_Text provided:_
Page MenuHomePhabricator

General collection of encountered Search issues
Closed, ResolvedPublic

Description

When reporting an issue in a comment under this ticket, please include:

  • The name of your Wikibase or the url
  • The moment you encountered the issue, date and time
  • Browser details
  • A description of the error you encountered
  • What you expected to happen, the normal behaviour

Event Timeline

Initially reported from Telegram:

18-02-2023, 09:23 AM CET Eduards Skvireckis
"Hey everyone, we will be performing maintenance on ElasticSearch. As part of th..."

Hey,
Is there any news regarding this matter? Right now search doesn't work for newly created items and I can't reconcile against these items (in the reconciliation process there is no match found)


19-02-2023, 13:08 CET Tom R.
"Hey, Is there any news regarding this matter? Right now search doesn't work for ..."

I'm also wondering about an update? Is there anything we could do? In any case, thanks for working on this.

Not sure if related, but I'll record my findings here anyways:

Last Friday, 17th of February in the late evening, there seems to have been an ElasticSearch outage, making a lot of search requests fail, and also caused certain item updates to be dropped entirely. The number of errors seems to have peaked at around 10PM CET (query):

image.png (114×1 px, 13 KB)

Most errors read like:

[warning] [CirrusSearch] Search backend error during fetching elasticsearch version after 6: unknown: Couldn't connect to host, Elasticsearch down?

or

[warning] [CirrusSearch] Search backend error during wikibase_prefix search for 'REDACTED_SEARCH_TERM' after 5: unknown: Couldn't connect to host, Elasticsearch down?

There's also lines like this:

[warning] [CirrusSearchChangeFailed] Dropping failing ElasticaWrite job for DataSender::sendData in cluster default after repeated failure

which means, some indices are now probably out of sync with their sources and need to be rebuilt (unless we do that automatically and I don't know about it yet).

Why did this happen?

There are no suspicious signs in the ElasticSearch service's (currently limited) resource metrics. It seems however that GKE upgraded nodes at that time, potentially whirling the ElasticSearch cluster into a non-functioning state during its lengthy recovery process (see T328740).

image.png (237×544 px, 29 KB)

Followups

  • Is there something going on in ElasticSearch that we just cannot see yet?
  • Can we make GKE perform node upgrades in a way that does not break ElasticSearch?
  • Is there manual work left to be done to get wikis and their indices back in sync?

Wikibase instance:
Riga literata

Time:
From 16.02.2023 (with newly created items)

Browser:
Google Chrome Version 110.0.5481.96 (Official Build) (64-bit)

Problem:
Search and reconciliation didn't work with newly created items (that were created on 16.02.2023). Since yesterday (20.02.2023) I have noticed some changes - slowly some of these items appear on search results and can be reconciled but there are still many items that cannot be found.

In terms of the issues for Riga literata it looks like there are a fair few jobs in the queue for this wiki. Right now >1000.

_Activity:_ From the ticket on Search issues, list the five things that its description asks people to include when they report an issue in a comment.

_Collected material:_

8.303], [-6.388, 1.8, 8.313], [-3.826, 1.833, 8.314], [-5.103, 6.321, 8.313], [-1.263, 1.832, 8.332], [-5.113, 2.693, 8.316], [-1.266, 5.414, 8.348], [-2.548, 2.724, 8.322], [-7.659, 6.292, 8.325], [-2.559, 6.297, 8.333], [-2.564, 3.796, 9.388], [-5.118, 3.704, 9.437], [-7.652, 0.117, 9.42], [-2.548, 0.136, 9.403], [-7.644, 3.611, 9.524], [-5.089, 0.104, 9.577], [-3.797, 0.929, 9.527], [-6.398, 0.885, 9.536], [-1.27, 0.83, 9.529], [-3.861, 4.482, 9.548], [-6.386, 4.497, 9.557], [-1.274, 4.443, 9.603], [-5.133, 5.504, 11.285], [-6.959, 1.8, 11.3], [-1.092, 0.111, 11.484], [-0.427, 4.348, 11.777], [-3.868, 1.105, 11.756], [-2.769, 5.901, 12.178], [-5.467, 3.21, 12.225], [-6.72, 7.035, 12.85], [-1.114, 1.81, 13.25], [-3.189, 3.76, 13.699], [-4.346, 6.548, 13.937], [-6.19, 4.798, 13.928], [-1.2, 6.324, 14.295], [-5.904, 1.827, 14.381], [-0.517, 3.673, 14.525], [-3.098, 1.198, 14.551], [-4.468, 4.821, 15.736], [-6.356, 6.645, 15.791], [-0.919, 1.577, 16.235], [-2.0, 4.334, 16.384], [-3.857, 2.548, 16.427], [-6.679, 3.995, 16.819], [-3.502, 6.938, 16.817], [-5.832, 1.375, 17.061], [-0.744, 6.197, 17.065], [-2.149, 2.61, 18.258], [-4.035, 4.403, 18.25], [-6.164, 6.464, 18.725], [-7.331, 2.043, 18.882], [-1.529, 0.315, 18.91], [-4.32, 1.727, 19.364], [-1.162, 4.69, 19.346], [-3.472, 6.332, 19.521], [-6.067, 3.894, 19.564], [-7.451, 0.338, 20.661], [-1.683, 2.176, 20.772], [-3.831, 4.229, 21.224]]}}], "notes_on_the_results": {"notes": ["the search could add or remove atoms at the chemical potentials given, as if from a reservoir, and the interface energy includes what that gained; had the two crystals been their only source, with pure elements left over, the same cells would give 3.79 J/m², or less if those elements reacted in turn"]}, "run_times": ["structure search with the learned potential PET-MAD, 2 runs (222 to 244 atoms): 1,111 to 1,240 s each on 16 vCPUs (AMD EPYC).", "r²SCAN relaxation in our DFT code, 2 runs (222 to 244 atoms): 295 to 664 s each on 16 vCPUs (AMD EPYC, Intel Xeon).", "r²SCAN single point in our DFT code (222 atoms): 992 s on 16 vCPUs (AMD EPYC).", "r²SCAN single point in our DFT code (244 atoms): 247 s on 16 vCPUs (Intel Xeon)."]}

_Reply:_
- The name of your Wikibase or the url
- The moment you encountered the issue, date and time
- Browser details
- A description of the error you encountered
- What you expected to happen, the normal behaviour